And now for another exciting instalment of “Georgie fucking fails as a human being!”
I think i’ve hit that point. That point of actually LOSING MY MIND.
Like, seriously. I think i’m going crazy. Actually, literally, completely crazy.
Could be a passing thing, but who knows. Either way, let’s elaborate!
Boredom. Kills. It either kills you, or makes you so freaking mental that you kill someone else. That’s the point I’ve borderline reached. The point of boredom I’m at supersedes any kind of boredom I’ve ever hit before. It’s almost paralysing. There are things that need to be done that I’m so bored I can’t bring myself to do. Does that make sense?
My house desperately needs to be cleaned, but verging on my fourth day in a row without leaving the building, I still haven’t lifted a finger. I haven’t gotten out of bed before noon for almost a week. I haven’t gone out and met people and had fun for a really long time.
And I think that’s what’s making me crack a bit.
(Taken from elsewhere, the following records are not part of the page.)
Calculated properties

Formula & Space group & System & Method & Remark & Result & experiment \\
\hline
trigonal Ga$_2$AlPN$_2$ & P3m1 & - & r2SCAN meta-GGA & - & formation energy from the elements -0.51 eV atom⁻¹ & - \\
monoclinic wolframite scandium orthoniobate & - & - & HSE06 hybrid DFT & - & computed band gap 5.14 eV & band gap = 4.8 eV (monoclinic wolframite-type, powder, UV-vis diffuse reflectance) \\
trigonal MgCd$_3$SeTe$_3$ & P3m1 & - & PET-MAD-S 1.6 (machine-learned potential) & without LO-TO splitting & top zone-centre optical mode 268 1/cm & - \\
hexagonal molybdenum(IV) telluride & - & (0001) plane strained biaxially by -1% & HSE06 hybrid DFT & - & computed band gap 1.21 eV & unstrained MoTe2 (2H, P63/mmc): band gap = 1.0 eV (indirect, bulk) \\
WTiSi2 & P4mm & - & DFT (PBEsol) & - & Θ$_D$ (elastic) 520.6 K & - \\
Ti2AlSn & I-4m2 & - & r2SCAN meta-GGA & - & average volume per atom 17.7 A^3/atom & - \\
Nb2AgC & P63/mmc & - & PET-OMat-S (machine-learned potential) & - & stiffness matrix element C44 47.16 GPa; polycrystalline Poisson's ratio ν (Hill average) 0.312; longitudinal wave speed c$_L$ in a polycrystal 5.218 km s⁻¹; transverse elastic wave velocity in the polycrystal 2.725 km s⁻¹; Θ$_D$ (elastic) 364.5 K & - \\
hexagonal BaPt$_3$Ag$_2$ & P6/mmm & same cell size and shape as BaPt$_3$Cu$_2$ & MACE-MPA-0 (machine-learned potential) & without LO-TO splitting & top zone-centre optical mode 283 1/cm & - \\
zinc-blende gallium(III) antimonide & - & - & mBEEF & doubtful: the gap is so narrow that the bands may be crossed or inverted & computed band gap 0.10 eV & band gap = 0.68 eV (sphalerite, 298 K) \\
rhombohedral ScInSb$_2$S$_6$ & R3m & (0001) plane strained biaxially by +3% & r2SCAN+rVV10 & - & strain component in the direction normal to (0001) -2.517 % & - \\
monoclinic Ca$_2$Ge$_2$PAs$_3$ & C2 & - & r2SCAN meta-GGA & - & formation energy from the elements -0.62 eV atom⁻¹ & - \\
Sr2CaMg3 & P4/mmm & - & DFT (PBEsol) & - & ρ × λ parallel to the c axis 15.01 10⁻¹⁶ Ω m² & - \\
hexagonal ordered LaTe$_{0.5}$S$_{0.5}$ & P6$_3$/mmc & - & WC & - & average volume per atom 28.9 A^3/atom & - \\
rhombohedral Be$_2$Zn$_3$Se$_3$Te$_2$ & R3m & - & DD-PBE0+SOC & - & computed lowest direct band-gap energy E$_{dir}$ 1.445 eV & - \\
orthorhombic Ga$_3$AlP$_2$Sb$_2$ & Cmm2 & +1.5% [001] uniaxial strain & B3LYP & - & computed band gap 1.11 eV & - \\
tetragonal Nb$_2$PtPd & P4/mmm & - & r2SCAN-L & - & average volume per atom 16.4 A^3/atom & - \\
B3 beryllium sulphide & - & - & MS-PBEl & - & average volume per atom 14.6 A^3/atom & - \\
monoclinic Cs$_3$KAuI$_2$Cl & Pm & same cell size and shape as Cs$_3$RbAuI$_2$Cl & HSE06 hybrid DFT & - & computed band gap 3.92 eV & - \\
Ga2SeS & R3m & - & PET-MAD-S 1.6+D3(BJ) (machine-learned potential) & - & formation energy from the elements -0.76 eV atom⁻¹ & - \\
tetragonal LaTa$_2$Ge$_2$ & I4/mmm & - & HSE06 hybrid DFT & doubtful: it includes the strain energy of another functional's geometry & formation energy from the elements -0.64 eV atom⁻¹ & - \\
trigonal Pt$_2$Cd$_3$ & P$\bar{3}$m1 & - & HSE06 hybrid DFT & - & average volume per atom 20.0 A^3/atom & - \\
tetragonal AuIn$_3$P$_2$Te$_2$ & P$\bar{4}$m2 & - & r2SCAN meta-GGA & without LO-TO splitting & top zone-centre optical mode 302 1/cm & - \\
triclinic GaClBr$_2$ & P1 & - & HSE06+D3(BJ) & - & computed band gap 3.80 eV & - \\
monoclinic InGa$_2$Al$_3$As$_4$Sb$_2$ & Cm & +1.5% [100] uniaxial strain & PET-OMAD-S (machine-learned potential) & without LO-TO splitting & top zone-centre optical mode 341 1/cm & - \\
Ba2CaSnS4 & P2/m & - & DFT (PBEsol) & - & maximum zone-centre vibrational frequency of the computational cell 234.4 1/cm & - \\
orthorhombic ScZn$_2$ & Cmmm & - & PET-MAD-S 1.6 (machine-learned potential) & - & formation energy from the elements -0.43 eV atom⁻¹ & - \\
tetragonal NaBaAgSnS$_4$ & I$\bar{4}$ & at a pressure of 1 GPa & r2SCAN meta-GGA & - & relative change in volume ΔV/V$_0$ -2.426 % & - \\
BaMg6Al2 & P4/mmm & - & HSE06 hybrid DFT & doubtful & density of states within about 0.2 eV of the Fermi energy 0.322 states/eV per atom & - \\
rhombohedral NaRuPb$_2$O$_6$ & R3 & - & DFT (PBEsol) & - & average volume per atom 13.5 A^3/atom & - \\
rhombohedral Cu$_2$SnCl$_6$ & R3 & - & DFT (PBEsol) & - & hole effective mass m$_h$* harmonically averaged over directions 3.039 m_e & - \\
Sn2BiSbSe5 & R3m & - & DFT-LDA & - & computed band gap 0.00 eV & - \\
trigonal lithium indium ditelluride & P$\bar{3}$m1 & - & PBE0+SOC & without LO-TO splitting & top zone-centre optical mode 239 1/cm & - \\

I’m so hideously lonely I think I’m going to die.
Not literally, just, figuratively.
AND FACEBOOK IS NOT HELPING!
My daily routine has become rise around 1pm, eat a bowl of cereal, and refresh facebook for about an hour straight waiting for someone to reply to a message, or for a notification, or for something to happen. All the while I see photographs and statuses from friends living their amazing lives, and I hate myself.
I send a text message to my friends. “Hey, can we hang out sometime?”
And the reply is near instant. “Sorry, real busy at the moment. Later, k?”
Yeah. Sure. Later. Like last week. Like the week before that. And before that.
I have two jobs, but the one I hate doesn’t want me more then four hours a week, and the one I like is over staffed so I’m only scheduled on for the weekend. I complain about work, but the good thing about it is it’s outside of my house, so I have an excuse to leave.
I shop alone. I dine alone. I go to the cinema, alone. I read books and have no one to discuss them with. I bake a cake and it slowly goes stale. And I spend a lot of time sitting around and doing nothing, because I’m so lonely and bored it’s like, why bother?
I hang out with my parents a lot, but they have their own lives.
For the past little while I’ve given myself little projects to pass the time. Painting, writing, cooking. But even that’s become a chore. I’m subscribed to 33 people on youtube, and my daily happiness comes when there are new videos to watch.
I’m so disappointed, because I was well on my way to getting a life and now I’m just sitting around, waiting, and killing time.
So much for that plan.
So I think the logical next step is to just go completely mad. I might clear some space in the corner tomorrow so I can rock back and forth while screaming into a pillow. That sounds fun.